Hey all, putting this topic here for discussion.

It is for a paper I have been typing and I was wondering what you folks know.  I do greatly appreciate all of the knowledge you all shall give me.:)

The Baron

I'll go with what I said in the SB: State's rights is a facade used by the South to convince the outside world at the time (notably Britain and France) and possibly even themselves that their secession was not based upon slavery. The fact is that any of the rights they purported to be the ones they were fighting for were intrinsically tied with the institution of slavery.

Vekseid

This really belongs in U...

It wasn't just slavery, it was slavery with intent to distribute. Slaves tend not to take care of the land they're forced to work on (go figure), and this made the requirement of new land and new territories. They were going to be violent, and everyone knew it.
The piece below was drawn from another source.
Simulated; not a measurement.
{"formula": "BaRuO4", "space_group": "P2_1/c", "property": "refractive index and optical absorption", "method": {"name": "r²SCAN by independent particles, moved to HSE06's gap, without excitons, local fields, phonons or spin–orbit coupling", "program": "dft", "known_error": "We have no test on magnets, and in our tests on 54 other crystals with direct gaps over 1.2 eV, it missed the refractive index measured below the gap by 3% on average."}, "notes": ["The onsets share the error of HSE06's gap. In our one test on a magnet of a 4d or 5d metal HSE06's gap was about 2 eV wider than the measured one, and in 44 magnetic insulators of 3d metals it missed by 0.7 eV on average.", "The remaining notes are on the crystal's structure and ground state.", "r²SCAN can choose the wrong magnetic order, or give one to a crystal that really has none."], "caution": "Some of these results are doubtful; see the notes after them.", "structure": {"cell": {"a": 7.259, "b": 7.826, "c": 9.076, "beta": 126.64}, "sites": [["Ba", "4e", 0.1707, 0.1571, 0.2771], ["Ru", "4e", 0.3102, 0.6699, 0.1965], ["O", "4e", 0.1077, 0.6602, 0.6123], ["O", "4e", 0.1973, 0.5028, 0.2508], ["O", "4e", 0.3224, 0.621, 0.0111], ["O", "4e", 0.4038, 0.2263, 0.1272]], "relaxed_in": "r²SCAN", "starting_structure": "a calculated one from the Alexandria database"}, "values": {"refractive_index_at_long_wavelengths": 2.05, "electronic_permittivity": 4.21, "refractive_index_at_589_nm": 2.17, "refractive_index_at_589_nm_by_polarisation": {"along b": 2.09, "nearly perpendicular to the ab plane": 2.14, "at 6° from a": 2.27}, "birefringence_at_long_wavelengths": 0.128, "birefringence_at_589_nm": 0.18, "abbe_number": null, "onset_of_direct_absorption_at_1_per_μm_eV": 2.53, "onset_above_band_gap_eV": 0.03, "onset_of_direct_absorption_at_10_per_μm_eV": 2.79, "direct_absorption_at_589_nm_per_μm": 0, "efficiency_of_an_ideal_solar_cell_0.5_μm_thick_by_direct_absorption_percent": 11.5}, "ground_state": {"method": "r²SCAN", "program": "dft", "energy_above_hull_meV_per_atom": 2, "magnetic_order": "antiferromagnetic"}, "notes_on_the_results": {"notes": ["Every transition is moved up by 1.32 eV, which makes the least direct gap 2.51 eV, as in HSE06. That is also its band gap, to within 0.02 eV.", "The transition across r²SCAN's least direct gap is weak: its Kane energy 2|p|²/m is 0.01 eV, as a mean over polarisations. That is summed over the 2 transitions within about 0.03 eV of the lowest. The first transition at that point whose mean Kane energy is 1 eV or more lies 2.31 eV higher.", "The polarisations' onsets lie close together: their spread, from where one reaches 1 per μm to where all do, is 0.05 eV.", "Up to 10 eV, the mean ε₂, smoothed, has 5 peaks, of which the lowest in energy and the most prominent are 1.6 at 2.8 eV, 0.93 at 4.0 eV, 5.2 at 4.9 eV and 4.9 at 6.7 eV.", "The mean index rises by 0.2369 from 656 to 486 nm, for an Abbe number of 4.9, which doesn't count, since the crystal absorbs at or near those wavelengths.", "Sunlight (AM1.5G) offers 6.2 mA/cm² above the band gap of 2.50 eV, of which a film 500 nm thick on a mirror, with no reflection at its front, absorbs 5.7. With only the radiative loss of a perfect absorber with that gap, a film's efficiency would be 11.5%. That is as uncertain as the absorption near the edge.", "The shift exceeds the gap that it corrects, so the strength of the absorption near the edge is uncertain. Where that absorption is strong, the index is uncertain too, even at long wavelengths. In a magnet one shift for all transitions is crude, and those within an ion's own shell, which colour many such crystals, are missing.", "The remaining notes are on the crystal's structure and ground state.", "Without a U, the gap in r²SCAN of a compound with moments on an open d shell can be several times too narrow.", "The ground state leaves out spin–orbit coupling, which is strong on Ru, and can change or remove the moments, and with them the order and any gap."]}, "run_times": {"this_property": ["HSE06 single point with band energies (48 atoms, 12 k-points, bands at 2 k-points, spin-polarised): 6.9 min on 32 vCPUs (AMD EPYC).", "r²SCAN single point with independent-particle optics, 2 runs (48 atoms, 48 k-points, spin-polarised): 72 s (1 k-point for the optics, 144 empty bands) and 54 min (245 empty bands) on 16 vCPUs (AMD EPYC).", "Together these used 19 vCPU-hours."]}}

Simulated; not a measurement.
{"formula": "VFeGe", "space_group": "Ima2", "property": "orbital make-up of the electronic states", "method": {"name": "r²SCAN, with Löwdin's projections of the states", "program": "our DFT code", "known_error": "In our tests on 61 crystals, our DFT code and VASP agreed within 0.05 eV on a centre and 1 point on a share nine times in ten, but another choice of orbitals often changes a share by 10 to 60% of itself, and typically moves a centre by 0.1 eV, or by 0.3 for an early metal's d and 0.7 for a metal's p."}, "notes": ["Our DFT code projects the states on free atoms' orbitals, made orthogonal by Löwdin's method, and our own script averages over energy, so counts and shares are approximate.", "A shell's centre is the mean energy of the middle 80% of its filled states, over all its element's atoms, and its marks are the means around their 10% and 90% points. Its count includes its share of the bonds, so a formally empty shell has one too.", "Energies are from the Fermi level, and states are counted down to −12 eV, or −17 for V 3d, Ge 4s and Ge 4p. A shell may have gaps between its marks, so its centre is a mean and needn't be a level. Weight in a distant band can pull a mark far out, and the centre too.", "Densities of states are of both spins, and are converged to about 5%, except beside narrow peaks and in dips. Those at the Fermi level are averaged over about 0.1 eV, so beside a steep edge they take in its tail.", "The rest of the states lies in shells that aren't named, such as most elements' outer s, or in no orbital, as between the atoms. Most metals' empty p shells aren't projected on, so their neighbours' counts and shares take in part of that weight.", "The remaining notes are on the crystal's structure and ground state.", "r²SCAN puts the magnetic metals Cr, Fe and Co too low in energy beside many of their compounds, so one that has been made can seem unstable, most of all where that element is among its competing phases.", "r²SCAN can give a metal moments that are too large, or that the real one lacks, and can choose the wrong order."], "caution": "The crystal's structure or ground state is in some doubt; see the notes after the results.", "structure": {"cell": {"a": 6.897, "b": 10.829, "c": 6.377}, "sites": [["V", "4b", 0.25, 0.0064, 0], ["V", "4b", 0.25, 0.2279, 0.3475], ["V", "4b", 0.25, 0.6902, 0.8816], ["Fe", "4a", 0, 0, 0.3412], ["Fe", "8c", 0.06, 0.6277, 0.2077], ["Ge", "4b", 0.25, 0.05, 0.5997], ["Ge", "8c", 0.009, 0.6647, 0.5784]], "relaxed_in": "r²SCAN", "starting_structure": "a calculated one from the Alexandria database"}, "values": {"filled_shells": {"V 3d": {"electrons_per_atom": 4.0, "centre_eV": -2.01, "lower_mark_eV": -4.9, "upper_mark_eV": -0.4}, "Fe 3d": {"electrons_per_atom": 6.8, "centre_eV": -2.81, "lower_mark_eV": -4.7, "upper_mark_eV": -0.9}, "Ge 4s": {"electrons_per_atom": 1.4, "centre_eV": -9.92, "lower_mark_eV": -11.3, "upper_mark_eV": -6.2}, "Ge 4p": {"electrons_per_atom": 3.2, "centre_eV": -4.08, "lower_mark_eV": -6.3, "upper_mark_eV": -1.8}}, "states_at_the_fermi_level_per_eV_per_atom": 0.62, "mean_states_per_eV_per_atom_in_ranges_from_the_fermi_level": {"−1.5 to 0 eV": 0.75, "−0.3 to 0 eV": 0.54, "0 to 0.3 eV": 0.8, "0 to 1.5 eV": 1.1}, "shares_at_the_fermi_level_percent": {"V 3d": 55, "Fe 3d": 35, "Ge 4p": 5, "Ge 4s": 1, "the rest": 4}, "states_at_the_fermi_level_per_eV_per_atom_of_its_element": {"V 3d": 1.01, "Fe 3d": 0.66, "Ge 4s": 0.012, "Ge 4p": 0.098}}, "ground_state": {"method": "r²SCAN", "program": "our DFT code", "energy_above_hull_meV_per_atom": 56, "magnetic_order": "antiferromagnetic"}, "notes_on_the_results": {"notes": ["Within 1.5 eV of the Fermi level the density of states, per eV and atom and averaged over about 0.1 eV, is highest (1.58) at +1.40 eV. Within 1.5 eV of the Fermi level it is lowest (0.50) at −0.25 eV.", "The remaining notes are on the crystal's structure and ground state.", "Another structure of this formula, one built by analogy with a form of VNiGe, in space group Pnma, lies 5 meV per atom below the crystal."]}, "run_times": {"this_property": ["Our DFT code, r²SCAN single point with density of states (36 atoms, 120 k-points, 660-point k-mesh for the density of states, spin-polarised): 17 min on 16 vCPUs (Intel Xeon)."]}}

They squashed countersecessionist movements as well. I suspect that if they weren't going to invade the North, they probably would have taken and enslaved Mexico or something. 

Caeli

Another important issue was the growing influence of Northern states within the federal government. If you think back to American history at this time, the United States was still a growing entity. The Northern states, at this time, were experiencing a huge growth in industry and industrialization, while the South remained a primarily agrarian society with few large urban centers. The North also had more overall immigration than the South, which ultimately meant that the North was slowly coming to have more seats in Congress (due to its increase in population), and would eventually be able to freely elect presidents who were anti-South/pro-North in their policies, without a concern for Southern political demands.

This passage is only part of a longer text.